Mr. Widrich claims that: “I can walk into a club and speak the same thoughts I have in my head to a girl, as I can to my family. And again I can speak with the same mindset to my co-founder, give an interview or play football.” Personally, I can’t help but wonder if that’s really working out for him. The pitch you use to woo an investor is quite seriously different from the kind you use to woo a woman. The way you talk to your girlfriend is very different from the way you talk to your mother or sister (I sincerely hope!).

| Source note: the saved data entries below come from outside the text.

O -2.927 0.019 4.889
O -10.489 2.573 4.878
O -1.5 2.584 4.874
O -7.468 7.789 4.898
O -4.507 7.794 4.89
O -4.511 2.547 5.122
O -7.482 2.566 5.119
O -5.986 5.169 5.104
Mo -5.992 3.445 5.677
N -5.989 0.004 7.008
N -8.936 5.201 7.012
N -3.056 5.189 7.01
Ba -5.981 -3.414 7.141
N -5.995 3.467 7.397
Mo -5.991 -0.002 8.732
Mo -8.979 5.213 8.735
Mo -2.998 5.204 8.732
Ba -5.988 3.472 10.004
O -7.502 4.358 12.132
O -4.472 4.359 12.125
O -5.987 1.72 12.151

O in place of one Mo atom (Ba12Mo7N8O25, charge -4), loosely relaxed in r2SCAN:
52
Lattice="-5.9897 -3.4581 7.1406 0 6.9163 7.1406 -5.9897 3.4581 -7.1406" pbc="T T T"
O -4.51 2.593 -5.062
O -7.457 2.558 -4.974
O -6.099 5.207 -5.018
Ba -5.932 3.497 -3.061
Mo -8.924 1.734 -1.628
Mo -3.04 1.789 -1.638
Mo -5.993 6.867 -1.641
N -6.055 3.326 -0.491
Ba -0.027 0.048 0.022
Ba -5.995 0.175 0.123
N -8.917 1.734 0.097
N -3.12 1.85 0.083
Ba -8.84 5.093 0.133
Ba -3.253 5.084 0.12
N -5.958 6.692 0.075
O -6.335 3.223 0.708
O -7.461 -0.926 2.195
O -4.499 -0.946 2.158
O -10.544 4.383 2.186
O -1.436 4.451 2.156
O -9.089 6.927 2.153
O -2.905 6.954 2.197
O -4.265 4.455 2.443
O -5.9 1.439 2.473
O -7.705 4.514 2.464
Ba -8.319 2.095 2.719
Ba -5.982 6.31 2.749
Ba -3.489 2.065 2.754
Ba -9.061 5.231 4.35
Ba -2.957 5.248 4.342
Ba -5.946 -0.082 4.351
O -10.493 2.623 4.828
O -8.974 0.028 4.87
O -2.985 -0.013 4.906
O -1.509 2.607 4.882
O -7.541 7.651 4.891
O -4.508 7.828 4.891
O -4.477 2.554 5.229
O -5.875 5.203 5.211
O -7.496 2.633 5.253
Mo -5.957 3.471 5.764
N -5.972 -0.001 7.001
N -8.926 5.162 7
N -2.908 5.22 6.999
N -5.919 3.512 7.474
Mo -6.007 0.023 8.718
Mo -8.972 5.197 8.716
Mo -2.974 5.183 8.719
Ba -5.998 3.459 9.997
O -7.505 4.353 12.135
O -4.49 4.35 12.118
O -5.989 1.732 12.181

O in place of one Mo atom (Ba12Mo7N8O25, charge -1, atomic moments summing to 1 μB), loosely relaxed in r2SCAN:
52
Lattice="-5.9897 -3.4581 7.1406 0 6.9163 7.1406 -5.9897 3.4581 -7.1406" pbc="T T T"
O -7.467 2.591 -4.989
O -4.488 2.629 -4.986
O -6.005 5.19 -4.973
Ba -5.99 3.456 -2.949
Mo -8.947 1.751 -1.637
Mo -3.032 1.753 -1.636
Mo -5.992 6.876 -1.638
Ba -5.977 -0.014 0.041
Ba -8.983 5.191 0.035
Ba -2.997 5.203 0.034
N -8.892 1.798 0.081
N -3.106 1.788 0.081
N -5.998 3.369 0.06
N -5.994 6.755 0.078
O -5.993 3.426 1.23
O -7.476 -0.909 2.211
O -4.486 -0.898 2.217
O -10.512 4.349 2.2
O -1.472 4.362 2.199
O -9.011 6.928 2.201
O -2.983 6.936 2.205
O -5.991 1.551 2.269
O -7.656 4.416 2.271
O -4.321 4.416 2.27
Ba -8.692 1.902 2.735
Ba -3.287 1.905 2.737
Ba -5.992 6.569 2.732
Ba -5.989 -0.003 4.346
Ba -9 5.2 4.351
Ba -2.98 5.204 4.353
O -9.018 0.019 4.911
O -2.945 0.014 4.904
O -10.489 2.568 4.893
O -1.503 2.584 4.891
O -7.467 7.782 4.912
O -4.513 7.797 4.896
O -7.489 2.595 5.056
O -4.499 2.575 5.06
O -5.978 5.185 5.053
Mo -5.989 3.457 5.624
N -5.995 -0.005 7.016
N -8.974 5.182 7.017
N -3.012 5.183 7.018
Ba -5.983 -3.424 7.152
N -5.993 3.462 7.345
Mo -5.995 0.001 8.741
Mo -8.991 5.196 8.742
Mo -2.983 5.19 8.742
Ba -5.989 3.462 9.986
O -5.985 1.723 12.144
O -7.501 4.332 12.12
O -4.479 4.338 12.112

O in place of one Mo atom (Ba12Mo7N8O25, charge -3, atomic moments summing to 0.7 μB), loosely relaxed in r2SCAN:
52
Lattice="-5.9897 -3.4581 7.1406 0 6.9163 7.1406 -5.9897 3.4581 -7.1406" pbc="T T T"
O -7.441 2.533 -5.009
O -4.476 2.681 -5.044
O -6.121 5.195 -4.994
Ba -5.992 3.453 -3.067
Mo -8.936 1.726 -1.619
Mo -3.033 1.8 -1.637
Mo -6.003 6.86 -1.64
N -5.917 3.415 -0.307
Ba -5.971 0.021 0.104
N -8.905 1.754 0.102
N -3.083 1.842 0.085
Ba -8.951 5.139 0.117
Ba -3.148 5.17 0.121
N -5.943 6.695 0.075
O -6.214 3.293 0.835
O -1.426 4.464 2.149
O -7.442 -0.937 2.216
O -4.492 -0.946 2.201
O -10.541 4.346 2.208
O -9.098 6.917 2.191
O -2.932 6.98 2.198
O -5.954 1.466 2.344
O -7.72 4.467 2.389
O -4.252 4.463 2.422
Ba -8.443 2.035 2.718
Ba -3.482 2.086 2.718
Ba -5.982 6.296 2.719
Ba -5.943 -0.032 4.337
Ba -9.049 5.208 4.346
Ba -2.934 5.273 4.336
O -10.526 2.565 4.841
O -8.985 0.047 4.894
O -2.912 -0.019 4.922
O -1.536 2.616 4.906
O -7.493 7.715 4.926
O -4.515 7.852 4.906
O -4.555 2.466 5.159
O -7.528 2.65 5.197
O -5.895 5.171 5.151
Mo -5.978 3.448 5.718
N -5.952 -0.026 7.008
N -8.909 5.198 7.01
N -2.995 5.167 7.014
Ba -6.011 -3.389 7.151
N -5.922 3.485 7.434
Mo -6.01 0.005 8.729
Mo -8.973 5.228 8.73
Mo -2.981 5.168 8.736
Ba -5.993 3.465 10.002
O -7.51 4.354 12.121
O -4.492 4.351 12.117
O -5.981 1.723 12.173

N in place of one Ba atom (Ba11Mo8N9O24, charge +1, atomic moments summing to 1.5 μB), loosely relaxed in r2SCAN:
52
Lattice="-5.9897 -3.4581 7.1406 0 6.9163 7.1406 -5.9897 3.4581 -7.1406" pbc="T T T"
O -7.657 2.593 -5.031
O -6.138 5.128 -4.684
N -6.256 4.748 -3.366
O -7.019 5.701 -2.706
Mo -3.036 1.741 -1.569
Mo -5.844 6.912 -1.614
Mo -8.938 1.806 -1.495
N -6.475 3.178 -0.236
Ba -0.312 0.019 -0.023
Ba -8.987 5.094 0.046
N -2.904 1.634 0.149
N -6.094 6.756 0.061
N -8.669 1.95 0.248
Mo -6.132 3.333 1.522
O -10.472 -0.752 1.827
O -4.574 4.169 1.848
O -4.606 -0.972 2.106
O -9.013 6.872 2.136
O -5.961 1.674 2.225
O -1.485 4.522 2.25
O -3.168 6.99 2.162
O -7.546 -0.826 2.289
O -7.55 4.144 2.269
O -10.539 4.325 2.289
Ba -3.208 1.509 2.777
Ba -9.082 1.581 2.948
Ba -5.992 7.508 2.879
Ba -3.231 5.288 4.231
Ba -8.792 5.274 4.33
Ba -6.05 -0.073 4.414
O -7.254 2.405 4.945
O -7.621 7.717 4.934
O -3.256 -0.001 4.981
O -4.281 2.734 4.954
O -5.979 5.134 4.968
O -4.468 7.685 5.016
O -8.922 0.031 5.09
O -10.162 2.973 5.113
Mo -5.871 3.408 5.574
N -2.982 5.1 6.901
N -8.601 5.102 6.965
Ba -8.814 1.832 7.146
Ba -6.091 6.906 7.109
N -6.023 -0.087 7.202
N -5.873 3.297 7.3
Mo -3.089 5.117 8.623
Mo -8.941 5.222 8.647
Mo -6.063 0.074 8.889
Ba -5.955 3.497 10.007
O -7.529 4.389 12.03
O -6.086 1.707 12.181
O -4.473 4.356 12.388

N in place of one Ba atom (Ba11Mo8N9O24, charge -1, atomic moments summing to 1.5 μB), loosely relaxed in r2SCAN:
52
Lattice="-5.9897 -3.4581 7.1406 0 6.9163 7.1406 -5.9897 3.4581 -7.1406" pbc="T T T"
O -7.55 2.567 -5.111
O -4.432 2.567 -5.11
O -5.99 5.262 -5.102
N -5.991 3.426 -1.613
Mo -9.041 1.698 -1.525
Mo -2.94 1.696 -1.525
Mo -5.989 6.983 -1.519
N -5.989 3.442 -0.426
N -9.092 1.673 0.2
N -2.889 1.675 0.201
N -5.99 7.029 0.207
Mo -5.991 3.445 1.481
O -5.99 1.743 2.044
O -7.47 4.288 2.044
O -4.513 4.29 2.044
O -7.451 -0.918 2.177
O -4.532 -0.918 2.173
O -10.506 4.384 2.177
O -1.475 4.385 2.177
O -9.029 6.908 2.173
O -2.948 6.907 2.174
Ba -9.386 1.499 2.95
Ba -2.595 1.501 2.949
Ba -5.99 7.406 2.956
Ba -5.99 0.066 4.256
Ba -8.92 5.151 4.252
Ba -3.062 5.152 4.25
O -7.473 2.595 4.829
O -4.508 2.596 4.83
O -5.992 5.167 4.83
O -8.801 -0.035 5.039
O -3.177 -0.032 5.041
O -10.418 2.771 5.046
O -1.56 2.775 5.044
O -7.614 7.627 5.045
O -4.368 7.628 5.046
Mo -5.991 3.454 5.455
N -5.992 0.241 6.938
N -8.773 5.063 6.937
N -3.206 5.062 6.935
Ba -5.988 -3.446 7.117
Ba -8.847 1.807 7.089
Ba -3.134 1.809 7.088
Ba -5.992 6.743 7.088
N -5.991 3.457 7.186
Mo -3.069 5.144 8.65
Mo -5.99 0.09 8.654
Mo -8.913 5.144 8.652
Ba -5.99 3.454 9.98
O -5.985 1.774 12.122
O -7.452 4.304 12.111
O -4.532 4.312 12.107

N in place of one Ba atom (Ba11Mo8N9O24, charge -3), loosely relaxed in r2SCAN:
52
Lattice="-5.9897 -3.4581 7.1406 0 6.9163 7.1406 -5.9897 3.4581 -7.1406" pbc="T T T"
O -4.527 2.5 -5.045
O -7.644 2.426 -4.885
Mo -3.07 1.649 -1.53
Mo -9.007 1.693 -1.51
Mo -5.961 6.894 -1.543
Ba -6.168 0.055 0.041
N -5.956 3.485 -0.029
Ba -8.727 5.103 0.043
Ba -2.937 5.068 0.049
N -3.046 1.611 0.189
N -8.642 1.733 0.17
N -6.076 6.963 0.179
O -11.132 1.771 1.134
Mo -5.912 3.436 1.68
N -0.297 1.801 2.078
O -10.33 4.256 2.128
O -4.612 -0.868 2.187
O -4.246 3.98 2.223
O -3.172 6.83 2.173
O -9.232 6.858 2.213
O -7.558 -0.986 2.29
O -6.165 1.71 2.25
O -7.208 4.601 2.276
O -1.306 4.528 2.4
Ba -9.351 1.485 2.907
Ba -2.758 1.558 2.932
Ba -6.045 7.186 2.934
Ba -8.93 5.051 4.307
Ba -3.098 5.107 4.34
Ba -6.016 0.081 4.378
O -7.729 7.517 4.91
O -8.82 -0.096 5.034
O -3.151 -0.042 5.04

In fact, I can’t help but wonder if this is a manifestation of Asperger’s Syndrome, or some other failure (or refusal) to understand social interaction. Regardless, it seems like a very clear example of a geek-specific sort of fallacy that — I’m starting to think — may underlie the various new systems that try to enforce single identities:

Figuring out the rules for social interaction is hard. One of the hardest parts is figuring out which rules apply in what contexts. Wouldn’t it be great to just have one context for everything?

No. No, it would not.

Most of us react with some consternation when our contexts collide unexpectedly — for example, meeting a co-worker (or boss!) at the supermarket (or worse, nightclub or bar!). Most of us don’t want our boss to see us drunk, or trying to pick people up. We don’t even really want to introduce our boss to our friends and have to try to integrate them into the conversation. Of course, being a startup founder, Mr. Widrich (like guys like Mark Zuckerberg and Larry Page) doesn’t have a boss, and so doesn’t have to worry about this.

The combination of “boss privilege” and “desire of poorly-socialized people to not have to deal with so many social contexts” makes a powerful one-two punch, and it may go a long way toward explaining the recent spate of apps that try to enforce single identities. In the meantime, I’m happily using Seesmic as my mobile phone’s Twitter client, because it has excellent support for multiple accounts.

* I include Google and Facebook in this category. They still think they’re startups, they still think like startups, and they still have the startup culture and mindset, even if they’ve grown into ginormous corporations. ^back

An Addendum: If you think the desire for multiple identities and contexts is just “an old people issue”, as LinkedIn CEO Reid Hoffman recently described “privacy” in Davos, then ask any teenager: Would you like to hang out with your parents, in the same way you hang out with your friends? How about your teachers?

If you have any doubt what their reaction would be, you don’t know teenagers very well.

By the way, a word to Mr. Hoffman: Apparently the new common wisdom is that LinkedIn is also “for old people”, so you might want to rethink your company’s stance on privacy. And quit pissing off your own target market.